UN envoy to Security Council: No evidence of fraud in Iraqi election

Top UN envoy to Iraq, Jeanine Hennis-Plasschaert. (Photo: UN)
Top UN envoy to Iraq, Jeanine Hennis-Plasschaert. (Photo: UN)

ERBIL (Kurdistan 24) – The Special Representative for the United Nations Assistance Mission for Iraq (UNAMI) said on Tuesday that there is no evidence of systematic fraud in last month's legislative elections, despite multiple claims to the contrary by losing candidates and parties.

In her briefing to the UN Security Council in New York on developments following the elections, Jeanine Hennis-Plasschaert explained that the voting process was "assessed as generally peaceful, well run, featuring significant technical and procedural improvements."

In the early days of November, violent clashes broke out as supporters of Iran-aligned militias of the Popular Mobilization Forces (PMF) attempted to storm Baghdad's heavily fortified Green Zone as part of protests following the loss of parliament seats by political parties affiliated to the armed groups.

Read More: Iraqi leaders call for restraint as post-election violence escalates

Losing candidates from several parties also lodged formal claims of electoral fraud, but the head of Iraq's Supreme Judicial Council later said that no clear proof of such allegations had been provided.

Read More: Iraqi judiciary says no proof of fraud in national election

"So far, and as stated by the Iraqi judiciary, there is no evidence of systemic fraud," continued Plasschaert, adding that "any outstanding electoral concerns must only be dealt with through established legal channels, in accordance with the law."

"Let me be clear: under no circumstances must terrorism, violence and/or any other unlawful acts be allowed to derail Iraq’s democratic process," said the diplomat, urging "calm, restraint and dialogue" as "the only way forward," to ease tensions across Iraq.

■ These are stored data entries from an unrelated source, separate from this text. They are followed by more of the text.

DFT results

## WTiO<sub>4</sub> (space group Cmmm)
r2SCAN+rVV10 results
shear modulus: 120 GPa
Young's modulus: 312 GPa

## V<sub>2</sub>CrFe<sub>2</sub>LiO<sub>8</sub> (space group C222<sub>1</sub>)
r2SCAN+U results
shear modulus: 68 GPa
Young's modulus: 181 GPa

## Ti<sub>8</sub>Sc<sub>6</sub>ZnMgN<sub>16</sub> (space group P222)
DFT (r2SCAN) results
shear modulus: 180 GPa
Young's modulus: 434 GPa

## ZnAlAsSe (space group R3m)
r2SCAN+rVV10 results
shear modulus: 37 GPa
Young's modulus: 95 GPa

## NbTiS<sub>3</sub> (space group R-3)
DFT (r2SCAN) results
shear modulus: 52 GPa
Young's modulus: 130 GPa

## NbCu2 (space group P6/mmm), no spin
DFT (r2SCAN) results
shear modulus: 89.2 GPa
Young's modulus: 230 GPa

## scandium nickel borocarbide (space group P4/mmm)
DFT (r2SCAN) results
shear modulus: 75 GPa
Young's modulus: 202 GPa

## GaGe<sub>8</sub>As (space group R3m)
DFT (r2SCAN) results
shear modulus: 53 GPa
Young's modulus: 127 GPa

## GaAl2Si2As3 (space group R3m)
r2SCAN+rVV10 results
shear modulus: 50 GPa
Young's modulus: 124 GPa

## PbTc<sub>4</sub>Mo<sub>3</sub>Zr<sub>2</sub> (space group P4/mmm)
DFT-PBEsol results
shear modulus: 68 GPa
Young's modulus: 182 GPa

## Bi<sub>6</sub>PoTe<sub>2</sub> (space group P-3m1)
r2SCAN+D4 results
shear modulus: 18 GPa
Young's modulus: 46 GPa

## Ta<sub>4</sub>CoMg<sub>6</sub>LiO<sub>18</sub> (space group P3)
r2SCAN+rVV10 results
shear modulus: 87 GPa
Young's modulus: 224 GPa

## AlBeCaSiSb (space group P3m1)
DFT (r2SCAN) results
shear modulus: 34 GPa
Young's modulus: 87 GPa

## TlK<sub>2</sub>SbTe<sub>3</sub> (space group P2<sub>1</sub>3)
DFT-PBEsol results
shear modulus: 7 GPa
Young's modulus: 18 GPa

## In<sub>2</sub>Cu<sub>2</sub>Pd<sub>5</sub> (space group Cmcm)
DFT (r2SCAN) results
shear modulus: 51 GPa
Young's modulus: 138 GPa

## AlLu<sub>3</sub>SrSiO<sub>9</sub> (space group P2<sub>1</sub>/c)
DFT (r2SCAN) results
shear modulus: 72 GPa
Young's modulus: 184 GPa

## dilanthanum tritelluride (space group Pnma)
r2SCAN+rVV10 results
shear modulus: 27 GPa
Young's modulus: 68 GPa

## CuPSe (space group Pnma)
DFT (r2SCAN) results
shear modulus: 28 GPa
Young's modulus: 75 GPa

## Sc<sub>2</sub>CdO<sub>4</sub> (space group Pnma)
DFT (r2SCAN) results
shear modulus: 63 GPa
Young's modulus: 167 GPa

## Bi<sub>4</sub>Cd<sub>2</sub>Mg<sub>2</sub>Li<sub>3</sub>Na (space group P-42m)
r2SCAN+rVV10 results
shear modulus: 22 GPa
Young's modulus: 54 GPa

## Sn<sub>17</sub>Hg<sub>2</sub> (space group Fd-3m)
r2SCAN+rVV10 results
shear modulus: 23 GPa
Young's modulus: 58 GPa

## Ta3Os (space group P4/mmm)
DFT (r2SCAN) results
shear modulus: 114 GPa
Young's modulus: 298 GPa

## NiBeSi (space group Pnma)
DFT-PBEsol results
shear modulus: 86 GPa
Young's modulus: 223 GPa

## Co<sub>4</sub>TiSc<sub>3</sub> (space group Im-3m)
DFT (r2SCAN) results
shear modulus: 73 GPa
Young's modulus: 180 GPa

## Ag<sub>8</sub>Ba (space group Cmcm)
DFT-PBEsol results
shear modulus: 22 GPa
Young's modulus: 61 GPa

## Al<sub>3</sub>GaAs<sub>4</sub> (space group R3m)
DFT (r2SCAN) results
shear modulus: 46 GPa
Young's modulus: 114 GPa

## Sr6ScGa(BO3)6 (space group R-3)
DFT (r2SCAN) results
shear modulus: 53 GPa
Young's modulus: 134 GPa

## CoO2 (space group C2/m)
r2SCAN+U results
shear modulus: 50 GPa
Young's modulus: 133 GPa

## Sn<sub>3</sub>Ge (space group P-4m2)
r2SCAN+rVV10 results
shear modulus: 29 GPa
Young's modulus: 72 GPa

## LiMgMn2GeAs (space group Pmm2)
DFT (r2SCAN) results
shear modulus: 41 GPa
Young's modulus: 99 GPa

## thallic bromide (space group Cccm)
DFT (r2SCAN) results
shear modulus: 5 GPa
Young's modulus: 12 GPa

## LiY3MgAs4 (space group P2/m)
r2SCAN+rVV10 results
shear modulus: 53 GPa
Young's modulus: 128 GPa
{"compound": "zinc-blende AlAs", "space_group": "F-43m, No. 216", "method": "r2SCAN", "calculated energy gap [eV]": 1.82, "experiment": "band gap = 2.16 eV (approximate)"}
{"compound": "trigonal In2Ga6Se5S3", "space_group": "P3m1, No. 156", "system": "at 0.5 GPa", "method": "HSE06@PBE", "calculated energy gap [eV]": 1.47}
{"compound": "Mn2AsBr", "space_group": "P3m1", "system": "at 4 GPa", "method": "rVV10", "calculated energy gap [eV]": 0.00}
{"compound": "rhombohedral NaLiBi2O6", "space_group": "R3, No. 146", "method": "PBE0", "calculated energy gap [eV]": 2.25}
{"compound": "monoclinic Al2PAs", "space_group": "Cm, No. 8", "method": "HSE06@PBE", "calculated energy gap [eV]": 2.19}
{"compound": "rhombohedral BiAlO3", "space_group": "R3c, No. 161", "system": "at 5 GPa", "method": "AM05", "calculated energy gap [eV]": 2.80}
{"compound": "tetragonal FeS", "space_group": "P4/nmm, No. 129", "system": "at 2 GPa", "method": "LAK", "remark": "doubtful", "calculated energy gap [eV]": 0.00, "experiment": "FeS (P-62c): band gap = 0.1 eV (p-type)"}
{"compound": "tetragonal AlIn2GaAs4", "space_group": "P-42m, No. 111", "system": "[001] axis strained uniaxially by -0.8%", "method": "HSE06@PBE", "calculated energy gap [eV]": 1.01}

She pointed out, "Results will only be final after ratification by the Federal Supreme Court, which takes place once the Electoral Judicial Panel has adjudicated on those appeals brought before it," and that, "Any unlawful attempts to prolong or discredit the electoral results process, or worse: to alter the electoral results through (for instance) intimidation and pressure, can only backfire."

The UN envoy stressed that, while "the risk of continued political deadlock is real, Iraq desperately needs a government that is able to - swiftly and effectively - tackle the long list of unfinished domestic business: this is the primary responsibility of all political stakeholders."

"The October elections were hard earned, and importantly: technically well-managed. A process for which IHEC and others deserve credit," Plasschaert concluded, saying she was hopeful that “the recent parliamentary elections can serve as an important steppingstone on a longer path towards regaining public trust."